Footasylum urges competition watchdog to reconsider decision on JD merger

Footasylum has urged the UK competition watchdog to reconsider its decision to block a merger with rival JD Sports.

By Hannah Abdulla

Footasylum has urged the UK competition watchdog to reconsider its decision to block a merger with rival JD Sports.

In a response to the provisional findings by the Competition and Markets Authority (CMA) the sportswear retailer slammed the CMA’s decision which said the deal could be bad for shoppers as it may result in higher prices, fewer choices in stores or reduction in service quality.

The CMA had announced its phase one findings in September following JD Sports’ announcement of a GBP90.1m bid to acquire Footasylum in April of last year.

But last month the CMA published its Phase Two findings in which it said the merger could result in a “substantial lessening of competition” in the retail supply of sports-inspired casual footwear and of sports-inspired casual apparel – both in-store and online – to consumers in the UK. 

JD Sports said the findings were fundamentally flawed. 

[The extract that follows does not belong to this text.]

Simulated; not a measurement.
{"formula": "C18H13Cl2N3OS", "space_group": "P-1", "property": "Bader charges", "method": {"name": "r²SCAN+rVV10, with Bader's analysis of the density", "program": "our DFT code", "known_error": "In our tests on over 100 crystals, our DFT code's and VASP's mean charges of an element differed by 0.01 e in the median, and by about 0.3 e at most, in perchlorates, where our DFT code's match a calculation with all the electrons."}, "notes": ["Sites are numbered by element in the order of the structure's list, and are given only where an element's atoms differ by 0.05 e or more.", "A Bader charge is not an oxidation state: in a salt it's usually smaller, and in an alloy it also counts how the atoms share the space.", "Our own script averages the atoms' charges, and gives any maximum of the density on a bond between two like atoms of a non-metal or metalloid to those atoms.", "The remaining notes are on the crystal's structure and ground state.", "In a crystal of molecules, the gap in r²SCAN+rVV10 was typically 35 to 45% narrower than by G₀W₀ in our tests."], "structure": {"cell": {"a": 8.199, "b": 8.064, "c": 14.302, "alpha": 98.93, "beta": 92.07, "gamma": 120.77}, "sites": [["C", "2i", 0.0027, 0.1493, 0.3936], ["C", "2i", 0.0128, 0.7637, 0.1882], ["C", "2i", 0.0615, 0.8026, 0.7637], ["C", "2i", 0.1041, 0.3731, 0.6458], ["C", "2i", 0.082, 0.6848, 0.336], ["C", "2i", 0.1195, 0.8515, 0.6761], ["C", "2i", 0.1211, 0.2424, 0.2185], ["C", "2i", 0.1252, 0.7299, 0.9093], ["C", "2i", 0.1377, 0.754, 0.252], ["C", "2i", 0.1729, 0.2938, 0.7932], ["C", "2i", 0.1858, 0.1995, 0.3751], ["C", "2i", 0.2285, 0.361, 0.7085], ["C", "2i", 0.2185, 0.6771, 0.4051], ["C", "2i", 0.2451, 0.2436, 0.288], ["C", "2i", 0.2853, 0.7269, 0.9598], ["C", "2i", 0.3061, 0.2858, 0.8598], ["C", "2i", 0.4154, 0.2398, 0.9844], ["C", "2i", 0.4915, 0.3362, 0.8476], ["H", "2i", -0.0011, 0.5802, 0.8908], ["H", "2i", 0.0455, 0.8891, 0.5392], ["H", "2i", 0.0586, 0.8165, 0.1231], ["H", "2i", 0.0881, 0.8242, 0.9558], ["H", "2i", 0.153, 0.4288, 0.5815], ["H", "2i", 0.1663, 0.273, 0.1497], ["H", "2i", 0.145, 0.5946, 0.4593], ["H", "2i", 0.2822, 0.8029, 0.2364], ["H", "2i", 0.3298, 0.8253, 0.4423], ["H", "2i", 0.2905, 0.6079, 0.3691], ["H", "2i", 0.3704, 0.4035, 0.6906], ["H", "2i", 0.3862, 0.2757, 0.2739], ["H", "2i", 0.423, 0.6136, 0.2087], ["O", "2i", 0.1909, 0.8051, 0.8262], ["N", "2i", 0.2597, 0.226, 0.9462], ["N", "2i", 0.273, 0.6733, 0.0413], ["N", "2i", 0.4411, 0.6939, 0.072], ["S", "2i", 0.4972, 0.1967, 0.086], ["Cl", "2i", 0.3424, 0.2064, 0.4629], ["Cl", "2i", 0.3484, 0.9146, 0.6556]], "relaxed_in": "r²SCAN+rVV10", "starting_structure": "a measured one from the Crystallography Open Database"}, "values": {"mean_charges_e": {"C": 0.19, "H": 0.06, "O": -1.16, "N": -0.95, "S": 0.32, "Cl": -0.24}, "charges_of_unlike_sites_e": {"C1": 0.06, "C2": -0.03, "C3": 0.58, "C4": -0.04, "C5": -0.01, "C6": 0.09, "C7": -0.01, "C8": 0.52, "C9": -0.05, "C10": 0.0, "C11": 0.06, "C12": -0.04, "C13": -0.01, "C14": 0.02, "C15": 0.54, "C16": 0.46, "C17": 0.88, "C18": 0.34, "H1": 0.11, "H2": 0.11, "H3": 0.06, "H4": 0.09, "H5": 0.04, "H6": 0.07, "H7": 0.01, "H8": 0.04, "H9": 0.04, "H10": 0.02, "H11": 0.03, "H12": 0.08, "H13": 0.11, "N1": -1.21, "N2": -0.74, "N3": -0.91}, "mean_basin_volumes_Å3": {"C": 9.6, "H": 6.4, "O": 13.0, "N": 14.0, "S": 24.6, "Cl": 30.5}}, "ground_state": {"method": "r²SCAN+rVV10", "program": "our DFT code", "energy_above_hull_meV_per_atom": 333, "magnetic_order": "none"}, "notes_on_the_results": {"notes": ["The remaining notes are on the crystal's structure and ground state.", "Its volume ends 7% smaller than in the measured structure from which it began. The calculation leaves out thermal and zero-point expansion."]}, "run_times": {"this_property": ["Our DFT code, r²SCAN+rVV10 single point with Bader charges (76 atoms, 60 k-points): 62 s on 16 vCPUs (Intel Xeon)."]}}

Footasylum yesterday (17 March) said the CMA’s provisional conclusions are based on “a very limited selection of evidence…places most weight on its own survey evidence and discounts, misinterprets, misrepresents or ignores a multitude of sources of relevant evidence and submissions provided by the parties.”  

Among its criticisms of the provisional findings, Footasylum argued the CMA applied the “wrong framework” to consider competitive effects and that its assessment of the current and dynamic constraints on the parties “is flawed and outdated due to errors of fact, and fails to consider relevant real-world evidence on rivals”.

It also said its approach to online competitors “is internally inconsistent and flawed” pointing to Asos as an example and noted the CMA saw it as “strongly focused on female customers” which Footasylum says “is irrelevant” as it is a “significantly larger competitor than Footasylum in men’s apparel and men’s footwear.”

It argued the merger would result in “considerable consumer benefits” namely the stabilising of the Footasylum business; the continued employment of its staff; retaining critical supply of Nike and Adidas branded products; maintaining and improving the “front-end” customer-facing aspects; extending to Footasylum JD Sports’ operational and digital/multichannel platform expertise; investment into Footasylum’s existing fashion brands and the development of new own-label and bedroom brands, including the ability to offer Footasylum brands in JD Sports’ international network; and improvements to the efficiency of Footasylum’s operations.

“These benefits to customers will be lost if the erroneous approach of the PFs were crystallised in the CMA’s final report,” it said.

Footasylum urged the CMA to address the flaws in the provisional findings (PFs) and address the evidence presented in its response before ruling there is a substantial lessening of competition.